Task to carry out: For the entries below, the result should be an exact transcription of the lines from the one with "Re 2.982 18.502 18.19" up to and including the one with "C 2.982 8.858 13.501", and only those.

Data for this exercise:

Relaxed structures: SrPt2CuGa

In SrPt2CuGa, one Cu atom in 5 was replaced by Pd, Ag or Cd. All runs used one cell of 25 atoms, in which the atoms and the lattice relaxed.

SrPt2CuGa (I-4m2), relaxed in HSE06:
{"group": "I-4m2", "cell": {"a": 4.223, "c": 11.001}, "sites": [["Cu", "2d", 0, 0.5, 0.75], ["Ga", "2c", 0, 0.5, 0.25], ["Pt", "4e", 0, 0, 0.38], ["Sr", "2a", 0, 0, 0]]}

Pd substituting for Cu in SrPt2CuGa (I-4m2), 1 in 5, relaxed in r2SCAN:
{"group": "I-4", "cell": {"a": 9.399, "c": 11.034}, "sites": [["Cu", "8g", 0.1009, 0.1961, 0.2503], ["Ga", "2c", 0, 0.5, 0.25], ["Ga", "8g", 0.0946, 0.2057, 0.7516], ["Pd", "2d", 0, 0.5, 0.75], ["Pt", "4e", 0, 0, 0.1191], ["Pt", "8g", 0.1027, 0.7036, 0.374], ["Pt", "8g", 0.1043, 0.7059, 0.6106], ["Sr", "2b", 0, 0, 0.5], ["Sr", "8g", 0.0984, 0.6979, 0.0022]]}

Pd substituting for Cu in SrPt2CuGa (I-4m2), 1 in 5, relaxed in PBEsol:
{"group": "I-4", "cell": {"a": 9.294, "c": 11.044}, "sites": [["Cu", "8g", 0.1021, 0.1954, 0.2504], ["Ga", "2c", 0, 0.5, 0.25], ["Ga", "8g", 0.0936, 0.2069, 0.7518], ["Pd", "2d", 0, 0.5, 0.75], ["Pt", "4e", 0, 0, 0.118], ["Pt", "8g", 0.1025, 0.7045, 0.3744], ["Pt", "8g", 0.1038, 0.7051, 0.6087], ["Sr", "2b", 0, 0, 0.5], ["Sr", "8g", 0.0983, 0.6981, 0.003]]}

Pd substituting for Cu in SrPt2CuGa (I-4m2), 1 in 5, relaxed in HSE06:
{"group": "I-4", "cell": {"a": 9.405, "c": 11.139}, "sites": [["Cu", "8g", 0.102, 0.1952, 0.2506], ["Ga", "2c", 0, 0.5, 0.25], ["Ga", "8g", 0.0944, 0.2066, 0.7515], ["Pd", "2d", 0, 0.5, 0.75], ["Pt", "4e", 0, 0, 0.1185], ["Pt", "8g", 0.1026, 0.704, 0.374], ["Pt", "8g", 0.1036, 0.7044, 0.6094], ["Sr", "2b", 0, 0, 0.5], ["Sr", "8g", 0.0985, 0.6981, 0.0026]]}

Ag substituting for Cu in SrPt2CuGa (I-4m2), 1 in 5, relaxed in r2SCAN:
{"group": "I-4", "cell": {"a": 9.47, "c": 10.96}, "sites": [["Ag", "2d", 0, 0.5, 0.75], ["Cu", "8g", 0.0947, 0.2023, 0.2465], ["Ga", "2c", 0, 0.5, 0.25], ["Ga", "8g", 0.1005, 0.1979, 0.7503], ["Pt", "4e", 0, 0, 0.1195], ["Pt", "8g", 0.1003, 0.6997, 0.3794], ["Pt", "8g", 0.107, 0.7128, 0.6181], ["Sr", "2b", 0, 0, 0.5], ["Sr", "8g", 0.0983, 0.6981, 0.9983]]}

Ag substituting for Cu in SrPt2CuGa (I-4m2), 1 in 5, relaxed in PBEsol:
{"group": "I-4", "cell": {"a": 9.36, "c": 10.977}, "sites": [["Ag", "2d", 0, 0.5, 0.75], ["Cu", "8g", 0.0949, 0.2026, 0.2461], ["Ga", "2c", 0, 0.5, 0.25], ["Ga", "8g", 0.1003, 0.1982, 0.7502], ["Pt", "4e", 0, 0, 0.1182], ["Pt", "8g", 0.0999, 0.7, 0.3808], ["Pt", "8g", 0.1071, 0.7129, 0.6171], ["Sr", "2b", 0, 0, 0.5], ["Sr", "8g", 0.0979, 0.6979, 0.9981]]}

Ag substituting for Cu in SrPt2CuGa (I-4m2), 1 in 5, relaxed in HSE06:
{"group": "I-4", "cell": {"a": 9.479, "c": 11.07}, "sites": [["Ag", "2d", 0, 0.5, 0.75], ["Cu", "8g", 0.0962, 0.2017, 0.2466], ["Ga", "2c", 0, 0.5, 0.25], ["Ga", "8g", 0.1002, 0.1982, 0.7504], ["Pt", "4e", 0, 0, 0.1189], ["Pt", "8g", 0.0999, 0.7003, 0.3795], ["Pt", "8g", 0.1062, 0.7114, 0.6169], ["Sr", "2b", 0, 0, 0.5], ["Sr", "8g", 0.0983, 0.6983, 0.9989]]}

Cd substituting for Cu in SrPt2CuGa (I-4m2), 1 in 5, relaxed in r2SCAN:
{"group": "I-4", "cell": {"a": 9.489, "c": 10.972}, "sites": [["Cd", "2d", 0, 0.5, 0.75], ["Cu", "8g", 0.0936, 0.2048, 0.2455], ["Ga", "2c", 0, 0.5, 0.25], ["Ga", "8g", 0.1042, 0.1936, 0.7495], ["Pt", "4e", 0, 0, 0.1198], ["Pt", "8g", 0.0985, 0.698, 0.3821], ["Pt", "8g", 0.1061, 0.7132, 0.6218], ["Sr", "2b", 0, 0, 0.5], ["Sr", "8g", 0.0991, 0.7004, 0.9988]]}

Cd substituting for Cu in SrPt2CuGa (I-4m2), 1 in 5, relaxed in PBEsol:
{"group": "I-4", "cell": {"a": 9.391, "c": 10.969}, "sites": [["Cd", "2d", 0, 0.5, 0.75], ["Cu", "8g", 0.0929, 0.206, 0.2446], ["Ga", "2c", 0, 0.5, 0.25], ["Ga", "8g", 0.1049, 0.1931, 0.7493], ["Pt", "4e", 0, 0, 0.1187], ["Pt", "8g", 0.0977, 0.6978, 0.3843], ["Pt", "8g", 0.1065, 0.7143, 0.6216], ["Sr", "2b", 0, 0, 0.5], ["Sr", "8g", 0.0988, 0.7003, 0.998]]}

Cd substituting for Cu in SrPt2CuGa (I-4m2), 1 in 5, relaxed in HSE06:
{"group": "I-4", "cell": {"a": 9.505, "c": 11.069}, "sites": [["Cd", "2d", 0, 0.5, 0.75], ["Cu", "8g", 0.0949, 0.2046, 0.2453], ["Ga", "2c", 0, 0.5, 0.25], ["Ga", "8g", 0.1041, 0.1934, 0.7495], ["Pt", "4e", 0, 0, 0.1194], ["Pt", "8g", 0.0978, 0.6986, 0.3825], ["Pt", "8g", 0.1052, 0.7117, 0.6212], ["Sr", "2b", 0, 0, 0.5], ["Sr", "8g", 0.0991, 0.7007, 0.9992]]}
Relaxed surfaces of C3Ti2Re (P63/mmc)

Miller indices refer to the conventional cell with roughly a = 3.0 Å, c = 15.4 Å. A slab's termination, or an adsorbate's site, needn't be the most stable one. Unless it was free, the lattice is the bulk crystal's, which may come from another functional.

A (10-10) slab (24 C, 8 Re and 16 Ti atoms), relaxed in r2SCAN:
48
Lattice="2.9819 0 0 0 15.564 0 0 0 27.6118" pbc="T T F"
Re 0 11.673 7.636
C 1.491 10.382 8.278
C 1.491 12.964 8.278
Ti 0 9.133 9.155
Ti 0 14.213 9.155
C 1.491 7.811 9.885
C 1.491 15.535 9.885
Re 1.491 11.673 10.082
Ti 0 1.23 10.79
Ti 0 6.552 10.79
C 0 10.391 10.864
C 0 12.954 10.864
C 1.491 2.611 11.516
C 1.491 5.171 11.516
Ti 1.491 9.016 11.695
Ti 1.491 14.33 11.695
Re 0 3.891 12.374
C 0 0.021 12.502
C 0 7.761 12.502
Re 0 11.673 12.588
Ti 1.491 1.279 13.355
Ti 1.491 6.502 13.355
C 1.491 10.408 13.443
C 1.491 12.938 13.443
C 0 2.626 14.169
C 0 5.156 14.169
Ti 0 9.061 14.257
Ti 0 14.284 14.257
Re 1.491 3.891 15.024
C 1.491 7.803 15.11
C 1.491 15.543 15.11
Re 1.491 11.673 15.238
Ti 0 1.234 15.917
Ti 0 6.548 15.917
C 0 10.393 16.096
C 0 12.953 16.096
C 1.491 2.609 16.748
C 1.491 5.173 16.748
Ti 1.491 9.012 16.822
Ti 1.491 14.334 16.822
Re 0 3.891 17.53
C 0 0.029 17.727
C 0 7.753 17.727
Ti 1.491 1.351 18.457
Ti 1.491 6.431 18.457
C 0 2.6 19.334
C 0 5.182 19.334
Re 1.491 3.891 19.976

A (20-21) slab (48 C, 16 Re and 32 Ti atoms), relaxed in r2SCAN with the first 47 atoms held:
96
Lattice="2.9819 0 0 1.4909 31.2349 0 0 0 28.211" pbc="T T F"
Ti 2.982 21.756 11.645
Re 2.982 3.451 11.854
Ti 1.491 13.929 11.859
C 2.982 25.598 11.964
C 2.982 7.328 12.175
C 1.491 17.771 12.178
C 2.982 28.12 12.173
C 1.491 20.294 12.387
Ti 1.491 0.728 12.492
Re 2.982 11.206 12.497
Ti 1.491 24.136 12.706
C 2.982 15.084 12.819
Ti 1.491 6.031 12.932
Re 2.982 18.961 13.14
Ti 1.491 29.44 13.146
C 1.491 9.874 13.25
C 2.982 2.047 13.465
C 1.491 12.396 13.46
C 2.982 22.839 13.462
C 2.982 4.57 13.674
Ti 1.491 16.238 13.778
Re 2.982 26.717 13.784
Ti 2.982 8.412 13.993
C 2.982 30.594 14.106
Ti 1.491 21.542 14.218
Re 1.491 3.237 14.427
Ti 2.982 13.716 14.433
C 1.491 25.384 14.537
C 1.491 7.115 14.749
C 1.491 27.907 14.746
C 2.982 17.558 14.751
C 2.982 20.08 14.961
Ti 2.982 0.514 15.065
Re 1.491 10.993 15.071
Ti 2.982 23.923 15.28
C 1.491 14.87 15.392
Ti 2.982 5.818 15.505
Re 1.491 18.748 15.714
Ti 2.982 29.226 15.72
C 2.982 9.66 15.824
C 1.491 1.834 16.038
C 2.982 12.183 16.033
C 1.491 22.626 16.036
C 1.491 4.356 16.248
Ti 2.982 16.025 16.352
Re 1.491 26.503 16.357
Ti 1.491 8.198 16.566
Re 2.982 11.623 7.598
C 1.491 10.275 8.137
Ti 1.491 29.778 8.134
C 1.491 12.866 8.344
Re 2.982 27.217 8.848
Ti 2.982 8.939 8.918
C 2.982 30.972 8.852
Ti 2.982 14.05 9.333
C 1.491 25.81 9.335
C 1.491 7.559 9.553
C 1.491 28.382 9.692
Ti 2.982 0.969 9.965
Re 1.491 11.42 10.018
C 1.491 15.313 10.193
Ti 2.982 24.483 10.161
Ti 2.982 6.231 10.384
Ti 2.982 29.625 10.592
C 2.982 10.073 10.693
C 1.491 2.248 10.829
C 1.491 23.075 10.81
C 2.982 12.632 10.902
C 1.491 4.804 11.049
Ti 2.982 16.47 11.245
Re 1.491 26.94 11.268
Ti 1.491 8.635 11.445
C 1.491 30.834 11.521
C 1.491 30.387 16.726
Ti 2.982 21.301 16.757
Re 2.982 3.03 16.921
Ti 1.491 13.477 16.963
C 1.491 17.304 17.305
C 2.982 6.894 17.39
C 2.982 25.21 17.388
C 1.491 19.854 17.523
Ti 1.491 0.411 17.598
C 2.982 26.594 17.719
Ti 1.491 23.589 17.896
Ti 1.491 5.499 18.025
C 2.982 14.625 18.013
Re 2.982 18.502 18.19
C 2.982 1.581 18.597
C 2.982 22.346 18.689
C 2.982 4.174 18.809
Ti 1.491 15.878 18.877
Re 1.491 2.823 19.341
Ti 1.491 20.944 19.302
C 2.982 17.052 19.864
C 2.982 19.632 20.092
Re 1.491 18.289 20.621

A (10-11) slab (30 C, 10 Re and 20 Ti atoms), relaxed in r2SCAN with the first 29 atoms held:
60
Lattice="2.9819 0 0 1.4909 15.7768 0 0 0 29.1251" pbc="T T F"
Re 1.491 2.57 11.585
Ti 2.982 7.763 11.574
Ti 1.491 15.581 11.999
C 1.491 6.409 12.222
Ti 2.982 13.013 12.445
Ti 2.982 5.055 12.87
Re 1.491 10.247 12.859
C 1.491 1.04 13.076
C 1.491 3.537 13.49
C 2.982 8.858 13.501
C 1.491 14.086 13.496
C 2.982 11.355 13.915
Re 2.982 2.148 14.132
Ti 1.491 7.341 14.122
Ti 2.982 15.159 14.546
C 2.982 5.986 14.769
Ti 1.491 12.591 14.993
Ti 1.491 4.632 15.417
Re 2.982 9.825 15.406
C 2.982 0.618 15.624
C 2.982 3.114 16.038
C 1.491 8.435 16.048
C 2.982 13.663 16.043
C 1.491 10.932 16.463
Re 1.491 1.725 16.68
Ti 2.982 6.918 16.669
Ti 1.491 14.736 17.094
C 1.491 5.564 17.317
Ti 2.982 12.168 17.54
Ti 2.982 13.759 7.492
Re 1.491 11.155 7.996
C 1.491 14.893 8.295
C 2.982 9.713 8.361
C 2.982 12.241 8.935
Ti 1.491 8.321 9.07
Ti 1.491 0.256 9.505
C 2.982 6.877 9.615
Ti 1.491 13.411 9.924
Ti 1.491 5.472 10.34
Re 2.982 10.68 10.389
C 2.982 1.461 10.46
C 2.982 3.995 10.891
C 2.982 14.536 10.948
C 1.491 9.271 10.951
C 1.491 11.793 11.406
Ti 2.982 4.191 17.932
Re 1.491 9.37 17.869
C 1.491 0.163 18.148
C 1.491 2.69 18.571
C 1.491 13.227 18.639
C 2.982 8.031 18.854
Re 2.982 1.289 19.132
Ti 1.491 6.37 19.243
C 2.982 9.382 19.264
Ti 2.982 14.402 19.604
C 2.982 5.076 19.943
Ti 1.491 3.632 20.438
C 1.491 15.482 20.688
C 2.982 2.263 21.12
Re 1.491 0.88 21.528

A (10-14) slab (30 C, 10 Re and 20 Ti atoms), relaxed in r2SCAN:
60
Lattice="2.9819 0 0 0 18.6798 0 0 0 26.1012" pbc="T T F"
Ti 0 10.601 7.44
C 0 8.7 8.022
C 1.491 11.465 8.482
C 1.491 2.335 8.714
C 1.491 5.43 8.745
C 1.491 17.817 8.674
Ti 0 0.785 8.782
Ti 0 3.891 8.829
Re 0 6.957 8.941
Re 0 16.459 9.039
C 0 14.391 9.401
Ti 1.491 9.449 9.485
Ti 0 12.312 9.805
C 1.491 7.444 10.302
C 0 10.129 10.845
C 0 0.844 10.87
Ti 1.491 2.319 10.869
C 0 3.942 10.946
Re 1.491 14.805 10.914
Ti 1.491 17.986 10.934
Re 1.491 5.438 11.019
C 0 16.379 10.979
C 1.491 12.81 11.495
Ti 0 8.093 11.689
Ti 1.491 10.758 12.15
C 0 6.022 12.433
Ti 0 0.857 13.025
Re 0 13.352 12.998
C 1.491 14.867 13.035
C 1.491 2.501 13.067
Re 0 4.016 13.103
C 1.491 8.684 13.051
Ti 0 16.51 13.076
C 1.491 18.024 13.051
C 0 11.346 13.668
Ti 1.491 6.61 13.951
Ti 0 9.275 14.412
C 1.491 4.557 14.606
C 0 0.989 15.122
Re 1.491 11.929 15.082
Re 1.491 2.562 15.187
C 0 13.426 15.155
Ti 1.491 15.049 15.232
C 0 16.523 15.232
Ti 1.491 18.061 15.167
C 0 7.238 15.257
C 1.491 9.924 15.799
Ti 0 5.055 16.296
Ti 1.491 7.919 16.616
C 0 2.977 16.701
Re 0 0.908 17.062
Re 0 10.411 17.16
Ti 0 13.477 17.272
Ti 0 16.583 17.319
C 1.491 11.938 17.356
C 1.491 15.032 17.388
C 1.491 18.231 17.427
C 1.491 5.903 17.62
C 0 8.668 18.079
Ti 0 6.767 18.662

Answer for this exercise:
Re 2.982 18.502 18.19
C 2.982 1.581 18.597
C 2.982 22.346 18.689
C 2.982 4.174 18.809
Ti 1.491 15.878 18.877
Re 1.491 2.823 19.341
Ti 1.491 20.944 19.302
C 2.982 17.052 19.864
C 2.982 19.632 20.092
Re 1.491 18.289 20.621

A (10-11) slab (30 C, 10 Re and 20 Ti atoms), relaxed in r2SCAN with the first 29 atoms held:
60
Lattice="2.9819 0 0 1.4909 15.7768 0 0 0 29.1251" pbc="T T F"
Re 1.491 2.57 11.585
Ti 2.982 7.763 11.574
Ti 1.491 15.581 11.999
C 1.491 6.409 12.222
Ti 2.982 13.013 12.445
Ti 2.982 5.055 12.87
Re 1.491 10.247 12.859
C 1.491 1.04 13.076
C 1.491 3.537 13.49
C 2.982 8.858 13.501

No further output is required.